Directions >>
Using the article on server virtualization hypervisors, answer these questions:
1. At which university is the Institute of Parallel and Distributed Systems?
2. What two faults do the researchers find with modern server virtualization hypervisors?
3. What is the short name of the delegated user hypervisor?

Text section >>

********************

A Complete Rethinking Of Server Virtualization Hypervisors

Server virtualization has been around a long time, has come to different classes of machines and architectures over the decades to drive efficiency increases, and has seemingly reached a level of maturity that means we don’t have to give it a lot of thought. But some researchers at the Institute of Parallel and Distributed Systems at Shanghai Jiao Tong University have given it some thought, and they think that modern server virtualization hypervisors – the code that abstracts a system and allows it to run multiple virtual machines atop of that system – present too big of a security risk and don’t run as fast as they might.

And so they have created what they call the delegated user hypervisor, or DuVisor for short, that rectifies some of security and performance issues that affect VMware ESXi, Red Hat KVM, Citrix Systems Xen, and Microsoft Hyper-V as they multiplex physical resources to virtual machines that think they are running on one physical machine because the hypervisor is clever enough to make them think this.

********************

Data shown >>
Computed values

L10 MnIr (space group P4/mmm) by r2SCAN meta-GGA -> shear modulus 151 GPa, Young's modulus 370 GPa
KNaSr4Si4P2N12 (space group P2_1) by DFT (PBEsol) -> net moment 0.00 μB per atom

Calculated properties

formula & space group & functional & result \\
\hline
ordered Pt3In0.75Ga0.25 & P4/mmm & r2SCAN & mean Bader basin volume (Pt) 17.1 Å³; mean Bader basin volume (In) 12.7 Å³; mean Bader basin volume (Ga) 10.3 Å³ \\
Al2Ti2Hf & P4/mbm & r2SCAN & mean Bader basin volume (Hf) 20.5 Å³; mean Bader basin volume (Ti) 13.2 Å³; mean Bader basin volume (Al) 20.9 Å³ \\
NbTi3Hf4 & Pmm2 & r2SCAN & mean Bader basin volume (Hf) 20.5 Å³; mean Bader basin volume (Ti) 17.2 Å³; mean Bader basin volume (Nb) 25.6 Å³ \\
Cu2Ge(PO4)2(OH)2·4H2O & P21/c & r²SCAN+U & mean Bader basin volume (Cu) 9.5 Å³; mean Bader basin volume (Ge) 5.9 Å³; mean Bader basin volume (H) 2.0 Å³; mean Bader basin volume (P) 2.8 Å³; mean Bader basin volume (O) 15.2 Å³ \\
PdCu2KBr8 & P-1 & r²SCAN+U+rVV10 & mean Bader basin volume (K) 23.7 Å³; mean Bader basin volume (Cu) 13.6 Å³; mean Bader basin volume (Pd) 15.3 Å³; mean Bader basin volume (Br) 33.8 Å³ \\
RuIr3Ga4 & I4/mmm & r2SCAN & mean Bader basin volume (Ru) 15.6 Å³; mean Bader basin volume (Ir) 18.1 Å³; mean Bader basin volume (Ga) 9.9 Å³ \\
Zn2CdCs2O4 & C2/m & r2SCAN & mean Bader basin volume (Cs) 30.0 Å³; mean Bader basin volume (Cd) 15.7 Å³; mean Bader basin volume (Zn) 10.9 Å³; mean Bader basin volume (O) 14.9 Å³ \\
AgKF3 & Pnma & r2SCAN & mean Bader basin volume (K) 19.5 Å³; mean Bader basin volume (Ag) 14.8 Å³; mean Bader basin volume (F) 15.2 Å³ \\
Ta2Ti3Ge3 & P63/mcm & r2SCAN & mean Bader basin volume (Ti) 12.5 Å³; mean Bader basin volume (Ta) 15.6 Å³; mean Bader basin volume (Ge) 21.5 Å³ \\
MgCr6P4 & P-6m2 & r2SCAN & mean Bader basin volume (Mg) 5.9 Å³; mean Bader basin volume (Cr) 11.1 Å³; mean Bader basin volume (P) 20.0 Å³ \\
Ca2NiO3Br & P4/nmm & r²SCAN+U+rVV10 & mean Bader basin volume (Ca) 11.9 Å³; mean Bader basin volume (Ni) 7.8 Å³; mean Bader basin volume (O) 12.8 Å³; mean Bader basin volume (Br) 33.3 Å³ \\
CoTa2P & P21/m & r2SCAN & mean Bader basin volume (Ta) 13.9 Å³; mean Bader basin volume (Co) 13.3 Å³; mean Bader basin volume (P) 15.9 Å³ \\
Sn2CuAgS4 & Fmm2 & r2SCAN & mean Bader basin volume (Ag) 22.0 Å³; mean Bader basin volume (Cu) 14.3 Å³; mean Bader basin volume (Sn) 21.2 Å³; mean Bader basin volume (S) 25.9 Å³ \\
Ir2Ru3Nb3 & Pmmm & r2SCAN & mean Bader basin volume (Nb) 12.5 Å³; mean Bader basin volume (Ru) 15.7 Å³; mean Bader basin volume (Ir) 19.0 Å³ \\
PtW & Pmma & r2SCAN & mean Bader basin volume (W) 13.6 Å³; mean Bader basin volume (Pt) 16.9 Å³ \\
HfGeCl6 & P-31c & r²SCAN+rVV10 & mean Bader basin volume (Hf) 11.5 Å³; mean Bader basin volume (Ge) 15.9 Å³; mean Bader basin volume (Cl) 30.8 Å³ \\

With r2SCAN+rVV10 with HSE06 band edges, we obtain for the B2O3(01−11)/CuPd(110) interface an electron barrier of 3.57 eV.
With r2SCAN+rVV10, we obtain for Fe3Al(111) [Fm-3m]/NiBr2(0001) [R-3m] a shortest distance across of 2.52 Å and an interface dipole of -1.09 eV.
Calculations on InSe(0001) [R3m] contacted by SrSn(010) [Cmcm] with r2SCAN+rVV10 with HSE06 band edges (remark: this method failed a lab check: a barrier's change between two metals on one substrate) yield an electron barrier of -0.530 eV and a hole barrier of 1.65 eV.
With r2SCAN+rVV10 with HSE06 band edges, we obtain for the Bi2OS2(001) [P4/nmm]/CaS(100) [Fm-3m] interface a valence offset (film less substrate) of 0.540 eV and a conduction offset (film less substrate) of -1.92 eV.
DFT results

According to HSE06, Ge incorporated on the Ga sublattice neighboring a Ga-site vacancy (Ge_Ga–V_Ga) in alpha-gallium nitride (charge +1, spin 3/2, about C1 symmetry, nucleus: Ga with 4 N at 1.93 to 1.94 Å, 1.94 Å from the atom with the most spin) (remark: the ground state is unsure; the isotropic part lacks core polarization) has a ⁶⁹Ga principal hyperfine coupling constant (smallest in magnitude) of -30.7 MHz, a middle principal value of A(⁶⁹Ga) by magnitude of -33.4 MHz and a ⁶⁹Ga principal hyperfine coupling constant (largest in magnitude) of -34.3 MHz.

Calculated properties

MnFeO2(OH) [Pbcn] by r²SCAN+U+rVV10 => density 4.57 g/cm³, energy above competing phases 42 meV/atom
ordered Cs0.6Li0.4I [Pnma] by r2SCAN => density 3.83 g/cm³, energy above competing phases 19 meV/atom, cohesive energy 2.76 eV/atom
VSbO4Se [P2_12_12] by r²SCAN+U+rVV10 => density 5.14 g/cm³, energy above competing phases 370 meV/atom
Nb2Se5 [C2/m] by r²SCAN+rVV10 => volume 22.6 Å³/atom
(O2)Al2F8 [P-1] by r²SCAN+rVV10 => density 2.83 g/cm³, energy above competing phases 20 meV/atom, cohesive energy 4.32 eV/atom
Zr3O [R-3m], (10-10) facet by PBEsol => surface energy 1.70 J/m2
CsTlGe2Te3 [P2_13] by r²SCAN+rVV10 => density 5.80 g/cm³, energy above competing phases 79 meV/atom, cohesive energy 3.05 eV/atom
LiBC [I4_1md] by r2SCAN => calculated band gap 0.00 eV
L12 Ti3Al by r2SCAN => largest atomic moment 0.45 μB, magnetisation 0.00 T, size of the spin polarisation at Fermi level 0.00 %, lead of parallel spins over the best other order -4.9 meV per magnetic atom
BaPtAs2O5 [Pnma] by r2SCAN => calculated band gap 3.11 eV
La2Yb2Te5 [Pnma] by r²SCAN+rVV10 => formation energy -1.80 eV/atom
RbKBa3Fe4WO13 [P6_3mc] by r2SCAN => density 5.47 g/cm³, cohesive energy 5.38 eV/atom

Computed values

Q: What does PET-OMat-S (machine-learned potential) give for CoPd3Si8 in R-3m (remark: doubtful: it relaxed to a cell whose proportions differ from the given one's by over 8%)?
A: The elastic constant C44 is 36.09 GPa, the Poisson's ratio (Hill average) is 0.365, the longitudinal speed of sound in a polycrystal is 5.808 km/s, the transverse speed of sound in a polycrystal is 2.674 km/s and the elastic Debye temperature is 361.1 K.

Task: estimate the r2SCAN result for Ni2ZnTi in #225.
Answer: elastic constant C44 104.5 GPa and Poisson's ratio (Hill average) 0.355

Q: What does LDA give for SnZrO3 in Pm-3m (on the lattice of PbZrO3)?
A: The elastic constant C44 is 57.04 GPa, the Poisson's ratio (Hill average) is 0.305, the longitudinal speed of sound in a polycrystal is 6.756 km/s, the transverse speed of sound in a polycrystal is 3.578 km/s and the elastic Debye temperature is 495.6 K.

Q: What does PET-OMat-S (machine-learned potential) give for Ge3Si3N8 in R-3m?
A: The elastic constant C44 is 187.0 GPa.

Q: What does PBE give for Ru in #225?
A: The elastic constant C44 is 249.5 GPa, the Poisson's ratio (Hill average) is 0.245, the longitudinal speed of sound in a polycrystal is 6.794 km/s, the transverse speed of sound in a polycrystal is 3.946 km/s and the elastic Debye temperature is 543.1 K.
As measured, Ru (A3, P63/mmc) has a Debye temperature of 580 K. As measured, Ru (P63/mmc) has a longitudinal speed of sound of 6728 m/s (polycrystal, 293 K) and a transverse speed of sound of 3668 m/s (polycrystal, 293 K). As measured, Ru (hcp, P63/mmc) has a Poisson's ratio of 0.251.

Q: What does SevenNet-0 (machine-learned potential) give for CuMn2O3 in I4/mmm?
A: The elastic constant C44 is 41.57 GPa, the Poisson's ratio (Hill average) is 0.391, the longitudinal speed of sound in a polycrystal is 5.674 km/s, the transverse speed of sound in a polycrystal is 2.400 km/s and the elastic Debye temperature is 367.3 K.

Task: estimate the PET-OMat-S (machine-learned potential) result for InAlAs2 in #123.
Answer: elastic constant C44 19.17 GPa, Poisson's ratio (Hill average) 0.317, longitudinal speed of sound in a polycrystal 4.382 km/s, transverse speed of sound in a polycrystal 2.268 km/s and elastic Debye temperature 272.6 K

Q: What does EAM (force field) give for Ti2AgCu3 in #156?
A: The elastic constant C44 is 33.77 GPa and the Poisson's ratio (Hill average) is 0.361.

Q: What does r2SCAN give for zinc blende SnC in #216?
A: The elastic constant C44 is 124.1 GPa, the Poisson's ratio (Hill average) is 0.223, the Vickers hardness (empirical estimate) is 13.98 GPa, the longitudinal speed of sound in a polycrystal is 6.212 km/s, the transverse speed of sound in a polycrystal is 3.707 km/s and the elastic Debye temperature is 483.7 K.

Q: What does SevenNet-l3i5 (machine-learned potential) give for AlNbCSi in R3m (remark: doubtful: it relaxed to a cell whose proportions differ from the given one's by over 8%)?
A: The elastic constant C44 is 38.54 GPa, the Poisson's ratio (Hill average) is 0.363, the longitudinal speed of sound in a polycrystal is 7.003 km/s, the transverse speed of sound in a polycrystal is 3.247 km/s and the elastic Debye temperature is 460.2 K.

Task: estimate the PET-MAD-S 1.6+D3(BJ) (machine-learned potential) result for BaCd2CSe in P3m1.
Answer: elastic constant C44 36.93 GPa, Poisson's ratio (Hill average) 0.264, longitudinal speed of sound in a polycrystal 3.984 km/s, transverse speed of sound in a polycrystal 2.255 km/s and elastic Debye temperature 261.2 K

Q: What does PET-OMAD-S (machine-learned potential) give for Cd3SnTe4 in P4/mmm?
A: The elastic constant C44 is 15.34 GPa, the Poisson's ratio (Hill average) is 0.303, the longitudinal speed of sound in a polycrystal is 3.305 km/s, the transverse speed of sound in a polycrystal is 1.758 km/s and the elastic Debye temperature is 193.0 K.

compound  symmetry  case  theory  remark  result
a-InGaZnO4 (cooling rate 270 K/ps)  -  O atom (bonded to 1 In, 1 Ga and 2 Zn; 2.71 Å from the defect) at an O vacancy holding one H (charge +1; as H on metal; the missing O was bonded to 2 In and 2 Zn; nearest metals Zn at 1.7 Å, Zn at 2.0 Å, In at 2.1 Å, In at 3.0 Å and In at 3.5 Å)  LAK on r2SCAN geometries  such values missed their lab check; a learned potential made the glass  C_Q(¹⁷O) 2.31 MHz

********************

Exercise solution >>
1. Shanghai Jiao Tong University.
2. They present too big of a security risk and don't run as fast as they might.
3. DuVisor.